Increase in first-home buyer activity does not mean affordability is solved.

While first home buyers now comprise 18.1% of the market due to the decrease in investor activity, homeownership rates are still at their lowest level.

In fact, according to the figures from the Household Income and Labour Dynamics in Australia (HILDA) survey, there has been a rise in the number of renters, particularly amongst millennials.

For RiseWise Property Review CEO and Founder Don Peleg, this could mean that some potential buyers are still being priced out of the market, even after the price drops.

In a think piece for Property Update, Peleg argued that a lack of family-suitable housing is likely to continue to push prices up. While the Federal Government is in the process of establishing a strategy that could help relieve skyrocketing prices, Peleg said price hikes are still likely to happen

"This is high on the agenda for the Federal Government, however, a coordinated strategy should be put in place to encourage a better spread of the population across Australia as well as the construction of owner-occupier appropriate dwellings in the middle-ring suburbs in our major capital cities," Peleg said.

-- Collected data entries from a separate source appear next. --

Calculated properties

We ran MS-B86bl on Nd2Ir3Pt (R-3m) and found that its net magnetic moment is 1.08 μB per atom.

compound; symmetry; system; observed; theory; result
ScInN2; P4/mmm; +2.4% shear strain between [001] and [110]; -; DFT (PBEsol); "G_Hill 121.0 GPa; E_VRH 300.7 GPa; E_strain 2.780 meV atom⁻¹; shearing stress (τ) 3.125 GPa; polycrystalline Poisson's ratio ν (Hill average) 0.243"
rock-salt barium monoxide; #225; at 1.5 GPa; "BaO (Fm-3m) at ambient pressure: C12 = 48.1 GPa (single crystal, 293 K, ultrasonic); BaO (cubic, Fm-3m) at ambient pressure: shear modulus = 36 GPa (single crystal, 298 K, Hill average from single-crystal moduli), C44 = 34.4 GPa (single crystal, 298 K); BaO (rocksalt, Fm-3m) at ambient pressure: C11 = 121 GPa"; DFT (PBEsol); "G_Hill 38.85 GPa; E_VRH 101.1 GPa; stiffness matrix element C11 150.2 GPa; stiffness matrix element C12 52.45 GPa; stiffness matrix element C44 33.31 GPa"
HSE06 gives a slab model of the (10-10) surface of Hf2Co3Ge (thickness: approx. 9 Å, indexing: ordered cell, substitution: Mn for outermost Co) (remark: doubtful) an electron work function of 4.21 eV.
r2SCAN predicts that the (010) surface of MgCd3SSe3 (space group Cm) (6.4 Å film) has a surface energy γ of 0.41 J/m².
MACE-MPA-0 (machine-learned potential) gives V2Ti2O7 (space group P-1) an average volume per atom of 12.6 Å^3/atom.
optB88-vdW predicts that the (100) surface of SrRhGa (space group P4/nmm) (13.1 Å film) (remark: doubtful) has a near-Fermi-level density of states (DOS, window half-width ≈ 0.2 eV) of 0.586 states/eV per atom.
PBEsol gives a Pb_In center in ScIn2Hf4N7 (space group C2/m) (1 of 4 replaced) a substitutional energy of 1.53 eV.
HSE06 gives TiIrPdCu (space group F-43m) (remark: doubtful: it includes the strain energy of another functional's geometry) an enthalpy of formation of -0.60 eV atom⁻¹.
LDA gives a neutral Sn-on-Ti antisite (next to 4 S and 2 Se) in a sheet of TiSnS3Se (36-atom cell, from the pure elements) (remark: doubtful: it includes the strain energy of another functional's geometry) an energy of formation of 2.95 eV.
PBEsol predicts that a Co_La× center in LaCoNi (space group P-6m2) (vs. pure elements, 24 atoms/cell) has an energy of formation of 4.29 eV.
r²SCAN+D3(BJ) gives a two-dimensional (2D) nanosheet of AuPS2 (space group Pm) (2-layer stack) (remark: doubtful) an electron affinity of 3.97 eV.
r2SCAN gives CaAu5Ga2 (space group Immm) an average volume per atom of 19.7 Å^3/atom.
HSE06 gives the (100) surface plane of germanium (space group P42/mnm) (11.2 Å slab, dangling bonds saturated with H) a calculated min. direct gap of 2.349 eV and a surface energy γ relative to the bulk crystal and gas-phase H2 of 0.260 J/m².
r2SCAN gives MgAu8Ga2 (space group P-1) a cell parameter a of 4.008 Å, a lattice parameter b of 6.634 Å and a lattice parameter c of 7.883 Å.
LDA predicts that SrTl2O2 (space group R-3m) has an electron band mass of 0.24 m_0.
PBEsol predicts that the (010) surface plane of Sc6O5 (space group C2/m) (film thickness 4.7 Å) has a surface energy γ of 1.80 J/m².
r²SCAN+D4 predicts that the (001) surface plane of Au5Cu6Zn (space group Immm) (film thickness 17.7 Å) (remark: doubtful) has a near-Fermi-level density of states (DOS, window half-width ≈ 0.2 eV) of 0.304 states/eV per atom.
r2SCAN predicts that a neutral S-on-Se antisite (site 1 of 4) in Ge6SSe4Te (space group P3m1) (36-atom cell) has a calculated largest Eg near the Fermi energy of 0.305 eV and a calculated energy separation between the highest filled and lowest empty states of 0.305 eV.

1. Pt2B (P63/mmc), Ru substituting for Pt, 1 in 16: r2SCAN+SOC substitutional energy 0.3 eV
2. Pt12CrTi3 (P4/mmm), V_Pt (q = 0) center (site 3 of 5), supercell size: 32 atoms, reference: pure elements: r²SCAN formation energy E_f 2.1 eV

{"compound": "Sr6SeTe5", "space_group": "#12", "system": "point defect Bi_Te (site 1 of 3), 1/15 substitution", "method": "MACE-MPA-0+D3(BJ) (machine-learned potential)", "energy of substitution [eV]": 2.08}
{"compound": "Sr2CuWO6", "space_group": "I4/m", "system": "(100) surface, 8.0 Å film", "method": "DFT (r2SCAN)", "net magnetization [Bohr magnetons per atom]": 0.10}
{"compound": "CoIr3Ru3", "space_group": "#160", "system": "(11-20) surface plane, 4.0 Å thick", "method": "DFT (r2SCAN)", "remark": "doubtful", "electron work function [eV]": 4.56}
{"compound": "ordered Cd0.8Zn0.2S", "space_group": "#44", "system": "(100) surface plane, 8.1 Å thick", "method": "hybrid DFT (HSE06)", "electron affinity [eV]": 3.84}
{"compound": "YbPb", "space_group": "P4/mmm", "system": "(101) surface, 13.8 Å film", "method": "DFT (r2SCAN)", "remark": "doubtful", "average nearest-neighbor distance ⟨d_NN⟩ [angstrom]": 3.334, "film thickness (nucleus to nucleus) [angstrom]": 11.27, "shortest interatomic contact [angstrom]": 3.318}
{"compound": "RhCoNb6", "space_group": "#200", "method": "LDA (VWN)", "average DOS within approximately ±0.4 eV of the Fermi level [states/eV per atom]": 0.998}
{"compound": "Nb2Au3", "space_group": "I4/mmm", "system": "(110) surface, 4.1 Å film", "method": "hybrid DFT (HSE06)", "remark": "doubtful: it includes the strain energy of another functional's geometry", "E_surf [J/m²]": 1.66}
{"compound": "AlInPSb", "space_group": "#26", "method": "DFT (r2SCAN)", "a-axis length [angstrom]": 4.194, "unit cell dimension b [angstrom]": 7.368, "lattice constant c [angstrom]": 7.028}
{"compound": "VZrSe4", "space_group": "#10", "system": "two-dimensional crystal, 2L", "method": "r2SCAN+D3(BJ)", "net magnetization [Bohr magnetons per atom]": 0.19}
{"compound": "Al2Pt2Co2NbTi", "space_group": "#21", "method": "MACE-MPA-0 (machine-learned potential)", "S-wave velocity of the polycrystalline material [km s⁻¹]": 2.569, "Debye temperature from elastic wave velocities [K]": 355.0}
{"compound": "EuHCl", "space_group": "P4/nmm", "system": "La substituting for Eu, 1 in 8", "method": "hybrid DFT (HSE06)", "remark": "doubtful", "cell spin magnetic moment [Bohr magnetons]": 49.5, "largest on-site spin moment [Bohr magnetons]": 6.728}
{"compound": "PdAs2O6", "space_group": "P-31m", "method": "DFT-PBEsol", "average volume per atom [Å³/atom]": 10.6}
{"compound": "HgCdMg2Se4", "space_group": "#156", "system": "(11-20) surface plane, 8.6 Å thick", "method": "HSEsol", "computed lowest direct bandgap [eV]": 2.376}
{"compound": "Cu5AgP", "space_group": "#123", "system": "neutral point defect v_Cu (12-fold site), supercell size: 28 atoms", "method": "GAM", "average DOS within approximately ±0.4 eV of the Fermi level [states/eV per atom]": 0.344}
{"compound": "RhIr2W", "space_group": "#38", "system": "neutral point defect v_Ir (site 3 of 3), supercell size: 32 atoms", "method": "r2SCAN+D3(BJ)-ATM", "average DOS within approximately ±0.4 eV of the Fermi level [states/eV per atom]": 0.588}
{"compound": "tetragonal Cr2B", "system": "(100) surface plane, 10.2 Å thick", "method": "DFT (r2SCAN)", "remark": "doubtful", "net magnetization [Bohr magnetons per atom]": 0.40}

He added: "Without a strategic and comprehensive solution, it is likely that the current supply and demand patterns will once again lead to escalating prices, deteriorating housing affordability and a reduction in home ownership in Australia."

Peleg explained that initiatives should also be undertaken to address these issues on the state level. He cited Sydney, noting that even the city’s record levels of housing construction will not enough to meet the ballooning population growth.

"Other measures should be undertaken at the state level, particularly in relation to planning, greenfield land releases, rezoning and a more co-ordinated approach between the states and the local governments in relation to those matters," he said.

Moreover, he said incentives for meeting pre-approved development targets would encourage more local governments to boost the construction of new dwellings.

To be able to do this, Peleg said governments should be able to increase land supply release through coordinated strategies.

"Land releases in the outer suburbs are essential, particularly in Sydney to support the other supply-related measures that have been detailed above. The outer suburbs are significantly more affordable, and they provide an opportunity to first home buyers to enter the property market," he said.